I have said nothing about the 4 boxes marked "Star Trek toys" stacked in the office. Nor the 8 boxes of tiki mugs taking up space in the laundry room. I just keep chucking my own stuff and talking about how awesome getting down to 10% will be.

So he's finally gotten to the breaking point on his own and realized that he cannot fit all of his belongings into this house, even if we build bookcases in every room (which was his originally nutbar plan).

Sometimes leading by example totally works!

I'm so proud of being the nice girlfriend these last couple of months. Niceness took longer than a tantrum to get my message across, but I didn't have to have cross words with my packratastic boyfriend.

However, I'm having a really hard time not doing my evil, scheming laugh in front of him.
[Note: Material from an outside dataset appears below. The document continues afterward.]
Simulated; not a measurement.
{"formula": "Ce3AlVS7", "space_group": "P6_3", "property": "magnetic ground state among collinear orders", "method": {"name": "r²SCAN", "program": "dft", "known_error": "On compounds of Ce, Yb and the actinides in our tests, it told rightly whether a magnet has a net moment or is an antiferromagnet in 29 of 41, and gave moments to 30 of 43 that have no magnetic order."}, "notes": ["The moments are spins alone, and a site's is that within a sphere whose radius is about 0.4 of its atom's shortest bond.", "r²SCAN leaves the 4f electron of trivalent Ce at the Fermi level, which can make an insulator a metal. A partly filled 4f shell has several states in r²SCAN, and a calculation can end in one that is up to 0.1 eV per atom above the lowest.", "The moment on Ce is the spin alone, without the orbital moment, which opposes the spin and is usually larger."], "caution": "Some of these results are doubtful; see the notes after them.", "structure": {"cell": {"a": 10.044, "c": 6.147}, "sites": [["Ce", "6c", 0.1476, 0.3757, 0], ["Al", "2b", "1/3", "2/3", 0.4222], ["V", "2a", 0, 0, 0.3179], ["S", "2b", "1/3", "2/3", 0.7843], ["S", "6c", 0.0928, 0.2293, 0.5703], ["S", "6c", 0.0981, 0.5768, 0.2774]], "relaxed_in": "r²SCAN", "starting_structure": "a calculated one from the Materials Project"}, "values": {"magnetic_order": "antiferromagnetic", "kind_of_order_is_decided_in_this_method": false, "net_moment_μB_per_formula_unit": 0.0, "site_moments_μB": {"Ce": [0.98, -0.98], "V": [2.18, -2.18]}, "list_of_orders": [{"order": "spins opposed in all of the V–V pairs at 3.12 Å, none of the Ce–Ce pairs at 4.43 Å, none at 4.54 Å and half of the Ce–V pairs at 3.47 Å", "energy_meV_per_magnetic_atom": -32}, {"order": "spins opposed in all of the V–V pairs at 3.12 Å, 1/3 of the Ce–Ce pairs at 4.43 Å, 1/3 at 4.54 Å and 2/3 of the Ce–V pairs at 3.47 Å", "energy_meV_per_magnetic_atom": -32}, {"order": "spins opposed in all of the V–V pairs at 3.12 Å, 1/3 of the Ce–Ce pairs at 4.43 Å, 1/3 at 4.54 Å and 1/3 of the Ce–V pairs at 3.47 Å", "energy_meV_per_magnetic_atom": -32}, {"order": "the ground state's order (spins opposed in all of the V–V pairs at 3.12 Å, none of the Ce–Ce pairs at 4.43 Å, all at 4.54 Å and all of the Ce–V pairs at 3.47 Å)", "energy_meV_per_magnetic_atom": -32}, {"order": "parallel spins", "energy_meV_per_magnetic_atom": 0}, {"order": "Ce opposed to V (spins opposed in none of the V–V pairs at 3.12 Å, none of the Ce–Ce pairs at 4.43 Å, none at 4.54 Å and all of the Ce–V pairs at 3.47 Å)", "energy_meV_per_magnetic_atom": 12.4}]}, "ground_state": {"method": "r²SCAN", "program": "dft", "energy_above_hull_meV_per_atom": 0}, "notes_on_the_results": {"notes": ["By their coarse meshes of k-points, the list's energies can be several meV off.", "The magnetic order is undecided, since the lowest states are too close to rank with confidence. One of them has a net moment of 2.0 μB per formula unit, and the values are for another. V spins are opposed in all of the V–V pairs at 3.07 Å. Ce spins are parallel out to 4.44 Å, and opposed in all of the Ce–Ce pairs at 4.50 Å and in all at 5.65 Å. The spins form (001) layers 1.1 to 2.0 Å apart, two up and two down.", "This is the lowest state found from 30 collinear starts. The list's distances and energies, per Ce or V atom, are from rougher runs with fewer k-points, on the structure relaxed from parallel spins. With the two compared states relaxed and with the full k-points, this state lies 31 meV per Ce or V atom below parallel spins. The order that is lowest in the list has no final run to set against this one, so the pattern of the opposed spins is in doubt. The list leaves out further states, from −32 up.", "Beside the open 4f shell of trivalent Ce, the gap in r²SCAN usually opens at the 4f levels, and one of this size was typically a third of HSE06's in our tests."]}}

I'm so thrilled.

Mwah hahahahaha!

Monday, August 4, 2008

Be Prepared To Be Nice

August 11, 2008

I'm bummed out to discover that my recycle-mania wasn't as fully successful as I'd given myself credit for. There were half empty bottles left all over the set yesterday which I didn't know about. The location manager was kind of furious with the level of trash left on the set. There was a half full bag of plastic bottles he'd collected the night before unceremoniously plunked where I could see it on the IRON MAN set where I'd set up craft services yesterday. Sigh.

I tell the production assistants to help me round up bottles and to put recycling bags next to every trash bin. It's my contribution to the planet to help stop the disgusting waste that happens on every set where even aluminum cans are thrown away. But since I plan on bringing the bottles and cans to the recycling center for cash, I can't call my recycling demands on set my nice act of the day since I'll be receiving compensation. Even though I'm driving sticky bags of used Gatorade bottles in the backseat of my car and will receive very little money in for my troubles, I still feel like I'm cheating by not being "nice with no strings attached" by accepting even small change.

I also wonder if my guilt is rational, or just me being obsessive compulsive.

After wrapping the show for the day I drive over to K.'s house to bake and frost the rest of the prop cakes for the prop master's T.V. show. I'm in her garage, putting the first of the cakes into her spare fridge, when I notice the huge bins of recycling taking over an entire parking space.

"What's up with the mountain of plastic bottles in your garage?" I ask her. As it turns out her son is collecting recyclables to raise money for his boy scout troup.

Recycling bottles for cash isn't a random act of kindness...unless you donate that income to a worthy cause, like a group of ten year old boys saving up to buy whittling supplies.